Rabu, 10 Juni 2009

End to deforestation

Global coalition demands end to deforestation


Adianto P. Simamora , The Jakarta Post , Jakarta Wed, 06/10/2009 1:02 PM National
A coalition of global forests appealed to the world's negotiators in Bonn climate conference to make a strong deal on ending the deforestation.

Dozens of global green groups -including the Indonesian Forum for the Environment (Walhi), Rava Institute Indonesia, Watch Indonesia and Greenpeace - gathered in Bonn to deliver a warning that climate deals should ensure the survival of all countries and peoples around the world.

"We submit the petition at the Bonn conference asking negotiators to end deforestation and stop expansions of timber plantations," Teguh Surya, a forest campaigner from Walhi, told The Jakarta Post from Bonn on Tuesday.

"But such moves will not be effective for as long as rich nations do not change their consumption of timber products, including those from Indonesia," Teguh said.
Youth groups, NGOs, indigenous organizations, women's groups also joined the global forest coalition.

"Survival is not negotiable. The climate deal signed in Copenhagen needs to ensure the survival of all countries and peoples," youth spokesperson Gemma Tillack said.
"The immediate protection of the world's forests is no longer just an option, it is essential to ensure a safe climate for us and our kids."

Delegates from about 190 countries gathered in Bonn, Germany, to discuss a great number of global issues, including the Bali road map for emissions cuts, adaptation funds, technology transfers and mitigation efforts.

At a groundbreaking UN meeting in 2007 in Bali, most countries decided to craft a successor to the 1997 Kyoto Protocol which had obliged 37 industrial countries to cut carbon dioxide and other pollutants by a total of 5 percent from 1990 levels by 2012. They gave themselves a two-year time frame to complete the new agreement.

With six months left, however, negotiators are still deadlocked on major issues.

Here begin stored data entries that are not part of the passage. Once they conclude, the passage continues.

DFT results

ZrTa2SiC4 (space group P3m1) by DFT-HSE06 → mean density of states in a window of roughly ±0.4 eV centred on E$_F$ 0.367 states/eV per atom
Ti$_4$Co$_7$Ge$_6$ (space group Im$\bar{3}$m, No. 229), O$_{i}^{0}$, calculated in a cell of 34 atoms by DFT-PBEsol (remark: doubtful: the average over energy may be far from the value at the Fermi level itself, and can even change the other way) → mean density of states in a window of roughly ±0.4 eV centred on E$_F$ 0.741 states/eV per atom
In$_6$AsSb$_5$ (space group P4mm, No. 99), Sn$_{In}$ (next to 2 In and 8 Sb), 1 out of 12 by DFT-HSE06 (remark: doubtful) → mean density of states in a window of roughly ±0.4 eV centred on E$_F$ 0.401 states/eV per atom
MoSi$_7$C$_8$ (space group P3m1, No. 156) by DFT-HSE06 → mean density of states in a window of roughly ±0.4 eV centred on E$_F$ 0.076 states/eV per atom
Ni$_6$Sn$_4$InBi (space group Amm2, No. 38) by TM → mean density of states in a window of roughly ±0.4 eV centred on E$_F$ 0.519 states/eV per atom
UAu2Al (space group Pnma), La substituting for U, 1 in 8 by DFT-PBEsol (remark: not the ground state) → mean density of states in a window of roughly ±0.4 eV centred on E$_F$ 1.673 states/eV per atom, spin polarization near the Fermi level 69.49 %, total spin moment m$_s$ of the cell 16.12 μB, max. atomic spin moment m$_s$ 2.064 μB
A15 Nb3Ge (space group Pm-3n), Fe substituting for Nb, 1 in 24 by DFT-r2SCAN → mean density of states in a window of roughly ±0.4 eV centred on E$_F$ 0.948 states/eV per atom
Sr$_2$Pt$_4$Ga$_3$Sn (space group P$\bar{4}$m2, No. 115), Ge$_{Sn}$, 1 out of 4 by DFT (LDA) → mean density of states in a window of roughly ±0.4 eV centred on E$_F$ 0.487 states/eV per atom
CrFeNi$_{14}$ (space group P4/mmm, No. 123), Pd$_{Ni}$ (site 1 of 5), 1 out of 28 by r2SCAN+rVV10 → mean density of states in a window of roughly ±0.4 eV centred on E$_F$ 1.074 states/eV per atom, spin polarization near the Fermi level -43.08 %, total spin moment m$_s$ of the cell 30.67 μB, max. atomic spin moment m$_s$ 3.190 μB
WPt$_2$ (space group Immm, No. 71) by DFT-HSE06 → mean density of states in a window of roughly ±0.4 eV centred on E$_F$ 0.408 states/eV per atom
V3WMn4 (space group Pmmm), neutral Mn-on-V antisite (14-fold site), 32-atom cell by DFT-PBEsol → mean density of states in a window of roughly ±0.4 eV centred on E$_F$ 0.693 states/eV per atom, spin polarization near the Fermi level 12.30 %, total spin moment m$_s$ of the cell 3.505 μB, max. atomic spin moment m$_s$ 2.582 μB
Hf4Zr4CN7 (space group Cm) by HISS → mean density of states in a window of roughly ±0.4 eV centred on E$_F$ 0.243 states/eV per atom
La$_2$AsSe (space group P4/mmm, No. 123), Te$_{Se}$, 1 out of 8 by DFT-PBEsol → mean density of states in a window of roughly ±0.4 eV centred on E$_F$ 0.390 states/eV per atom
Pd$_2$CuSn (space group P4/mmm, No. 123), As$_{Sn}$, 1 out of 8 by r2SCAN+SOC → mean density of states in a window of roughly ±0.4 eV centred on E$_F$ 0.478 states/eV per atom
ordered BaIn$_{3.5}$Al$_{0.5}$ (space group C222, No. 21), Hg$_{In}$ (site 1 of 5), 1 out of 21 by DFT-r2SCAN → mean density of states in a window of roughly ±0.4 eV centred on E$_F$ 0.278 states/eV per atom
MnIn$_2$S$_2$Se$_2$ (space group Cm, No. 8) by DFT-PBEsol → mean density of states in a window of roughly ±0.4 eV centred on E$_F$ 0.171 states/eV per atom, max. atomic spin moment m$_s$ 3.831 μB
Ta3W13 (space group Amm2) by DFT-PBEsol → mean density of states in a window of roughly ±0.4 eV centred on E$_F$ 0.408 states/eV per atom
ZrNbRuC (space group P-6m2), W substituting for Nb, 1 in 8 by optB88-vdW → mean density of states in a window of roughly ±0.4 eV centred on E$_F$ 0.638 states/eV per atom
HfZrCN (space group P3m1, No. 156), P$_{C}$ (site 1 of 3), P doping level: 16.7% by DFT-PBEsol → mean density of states in a window of roughly ±0.4 eV centred on E$_F$ 0.256 states/eV per atom
NbWGe$_2$Si$_2$ (space group P4mm, No. 99) by r2SCAN+D3(BJ) → mean density of states in a window of roughly ±0.4 eV centred on E$_F$ 0.244 states/eV per atom
V$_5$RuSi$_2$ (space group P$\bar{4}$m2, No. 115), Va$_{Ru}^{0}$, calculated in a cell of 32 atoms by DFT (LDA) → mean density of states in a window of roughly ±0.4 eV centred on E$_F$ 0.799 states/eV per atom
Pt2BiSb (space group P-6m2), neutral Pt vacancy, 32-atom cell by DFT-r2SCAN → mean density of states in a window of roughly ±0.4 eV centred on E$_F$ 0.481 states/eV per atom
Ce3CoAlS7 (space group P63) by DFT-PBEsol → mean density of states in a window of roughly ±0.4 eV centred on E$_F$ 1.993 states/eV per atom, spin polarization near the Fermi level 67.78 %, max. atomic spin moment m$_s$ 1.433 μB
Ag$_3$Cu$_2$ (space group P4mm, No. 99), Pd$_{Cu}$ (site 4 of 4), 1 out of 16 by r2SCAN+SOC → mean density of states in a window of roughly ±0.4 eV centred on E$_F$ 0.271 states/eV per atom
B2 VRu (space group Pm-3m), Li substituting for V, 1 in 16 by r2SCAN+rVV10 → mean density of states in a window of roughly ±0.4 eV centred on E$_F$ 1.205 states/eV per atom
Pt2NiGa (space group P4/mmm), neutral Pt-on-Ga antisite, 32-atom cell by r2SCAN+rVV10 → mean density of states in a window of roughly ±0.4 eV centred on E$_F$ 0.639 states/eV per atom, spin polarization near the Fermi level -45.64 %, total spin moment m$_s$ of the cell 8.271 μB, max. atomic spin moment m$_s$ 0.760 μB
ScAg$_2$Sb (space group P4/mmm, No. 123), Ta$_{Sc}$, 1 out of 8 by AM05 → mean density of states in a window of roughly ±0.4 eV centred on E$_F$ 0.355 states/eV per atom
Sc$_3$Ir$_2$Ga$_3$ (space group P31m, No. 157), Lu$_{Sc}$, 1 out of 9 by r2SCAN+SOC → mean density of states in a window of roughly ±0.4 eV centred on E$_F$ 0.581 states/eV per atom
HfTa2Ge2 (space group P4/mbm) by DFT-HSE06 → mean density of states in a window of roughly ±0.4 eV centred on E$_F$ 0.235 states/eV per atom
Au5Cu3Sn8 (space group P3m1), Al substituting for Sn (site 6 of 8), 1 in 24 by rev-vdW-DF2 → mean density of states in a window of roughly ±0.4 eV centred on E$_F$ 0.343 states/eV per atom
Sc$_4$SnS$_3$ (space group Cmmm, No. 65) by r2SCAN+SOC → mean density of states in a window of roughly ±0.4 eV centred on E$_F$ 0.440 states/eV per atom
Mg3Au2Zn4 (space group C2/m), Li substituting for Zn (next to 2 Au, 6 Mg and 2 Zn), 1 in 16 by vdW-DF3-opt1 → mean density of states in a window of roughly ±0.4 eV centred on E$_F$ 0.307 states/eV per atom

They will gather three more times before a decisive meeting in December in the Danish capital of Copenhagen, when an accord is scheduled to be adopted.

The countries have agreed to use forests under the reducing emissions from deforestation and degradation (REDD) mechanism as an alternative way to reduce emissions.

The forest coalition, however, said developed nations should not use forest protection and avoiding deforestation in developing nations as an offset mechanism for their own emissions. It said the negotiators should identify underlying causes of deforestation and degradation and involve indigenous peoples and women's groups in decision-making processes related to forests.

"Any policies intended to reduce deforestation and forest degradation should include measures to reduce consumption of forest products, especially in the industrialized North," the statement said.